#### [Your task]
In the forum post on compiling Fortran and C, what kind of grammars are both languages said to have?

#### [Text under study]
▼▼▼

In light of the fact that PC's are not taken seriously by the Fortran
community and the applications of PC's are not very Fortran-ish, it's
surprising that there as many Fortran compilers as there are.  It can't
be THAT big a market.

> [...]
> C is not just a "little" easier to parse, it's a LOT easier to parse.

Oh?  Both have LR(1) grammars.  The grammars are of about the same
complexity.  They both take about the same ammount of time to shove
through the automatic parser generator.  So what's the problem?

Oh, Fortran's lexer is about half a page longer.  Big deal.

> [...]                                                          And
> if you're just going to do a dumb code-generator the parser and symbol
> table are about the only things to worry about.

In which case, C is definitely harder since implementing a multilevel
symbol table for C's nested scope rules MORE than offsets the lexer
problem with Fortran.

> [...]
> You also brushed aside lots of problems with the Fortran compiler. How
> about equivalences?

Semantically, the same problems are presented by C's unions.

> [...]               How about commons?

What about them?  All data within common blocks are locally declared
in every procedure.  The _only_ differrence is that common references
are relocated relative to a different block than static local variables
are.

> [...]                                   How about compiling the good old
> FORMAT statement (you can't just push it off to a subroutine, because you
> need to have smarts in there to handle stuff like "WRITE (6,*) ...")?

I usually parse it by calling the parse routine in the Fortran I/O
library.  The compiler only needs to know whether the format had an
error or not.  The compiler _could_ be built with the format grammar
and on corresponding action routines.  Besides, it's not particularly
harder (or even different) than readf/printf formats in C.  If your
claim is that C is simple to implement, then the I/O support library
must be something you claim is easy too.

▲▲▲

#### [Collected data]
▼▼▼

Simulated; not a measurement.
{"formula": "(HBr)2(Se2Br2)", "space_group": "P1", "property": "orbital make-up of the electronic states", "method": {"name": "r²SCAN+rVV10, with Löwdin's projections of the states", "program": "our DFT code", "known_error": "In our tests on 61 crystals, our DFT code and VASP agreed within 0.05 eV on a centre and 1 point on a share nine times in ten, but another choice of orbitals often changes a share by 10 to 60% of itself, and typically moves a centre by 0.1 eV, or by 0.3 for an early metal's d and 0.7 for a metal's p."}, "notes": ["Our DFT code projects the states on free atoms' orbitals, made orthogonal by Löwdin's method, and our own script averages over energy, so counts and shares are approximate.", "A shell's centre is the mean energy of the middle 80% of its filled states, over all its element's atoms, and its marks are the means around their 10% and 90% points. Its count includes its share of the bonds, so a formally empty shell has one too.", "Energies are from the valence-band top, and states are counted down to −12 eV, or −17 for Se 4p and Br 4p. A shell may have gaps between its marks, so its centre is a mean and needn't be a level. Weight in a distant band can pull a mark far out, and the centre too.", "The shares of the highest filled and the lowest empty state are means over any states that are degenerate with them. Those within 0.3 eV can differ, since a flatter band nearby can outweigh that state.", "The rest of the states lies in shells that aren't named, such as most elements' outer s, or in no orbital, as between the atoms.", "These states are calculated without spin–orbit coupling, which would split Br 4p and Se 4p."], "caution": "The crystal's structure or ground state is in some doubt; see the notes after the results.", "structure": {"cell": {"a": 3.943, "b": 6.884, "c": 8.857, "alpha": 89.83, "beta": 104.92, "gamma": 103.53}, "sites": [["H", "1a", 0, 0, 0], ["H", "1a", 0.45, 0.2505, 0.9012], ["Se", "1a", 0.3667, 0.7579, 0.3001], ["Se", "1a", 0.8952, 0.5024, 0.3245], ["Br", "1a", 0.0318, 0.9544, 0.8457], ["Br", "1a", 0.7261, 0.4372, 0.9473], ["Br", "1a", 0.9487, 0.4793, 0.5946], ["Br", "1a", 1.1277, 0.0635, 0.2797]], "relaxed_in": "r²SCAN+rVV10", "starting_structure": "a calculated one from the Alexandria database"}, "values": {"filled_shells": {"H 1s": {"electrons_per_atom": 0.6, "centre_eV": -5.42, "lower_mark_eV": -5.6, "upper_mark_eV": -5.0}, "Se 4p": {"electrons_per_atom": 3.9, "centre_eV": -3.0, "lower_mark_eV": null, "upper_mark_eV": -0.4}, "Br 4p": {"electrons_per_atom": 5.2, "centre_eV": -2.23, "lower_mark_eV": -5.3, "upper_mark_eV": -0.8}}, "shares_within_0.3_eV_of_the_valence_band_top_percent": {"Br 4p": 51, "Se 4p": 46, "the rest": 3}, "shares_within_0.3_eV_of_the_conduction_band_bottom_percent": {"Se 4p": 56, "Br 4p": 36, "the rest": 8}, "shares_of_the_highest_filled_state_percent": {"Se 4p": 50, "Br 4p": 47, "the rest": 3}, "shares_of_the_lowest_empty_state_percent": {"Se 4p": 54, "Br 4p": 38, "the rest": 8}}, "ground_state": {"method": "r²SCAN+rVV10", "program": "our DFT code", "energy_above_hull_meV_per_atom": 28, "magnetic_order": "none"}, "notes_on_the_results": {"notes": ["Part of Se 4p lies far down, among the s bands, which pull its lower mark down to −7.5 eV, so that isn't given as a value.", "The remaining notes are on the crystal's structure and ground state.", "The crystal's relaxation moved far from the starting structure.", "In our tests on crystals of molecules, so narrow a gap in r²SCAN+rVV10 was typically 25 to 40% narrower than HSE06's, which may itself be too narrow."]}, "run_times": {"this_property": ["Our DFT code, r²SCAN+rVV10 single point with density of states (8 atoms, 84 k-points, 945-point k-mesh for the density of states): 47 s on 16 vCPUs (Intel Xeon)."]}}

▲▲▲

#### [Answer to this task]
LR(1) grammars.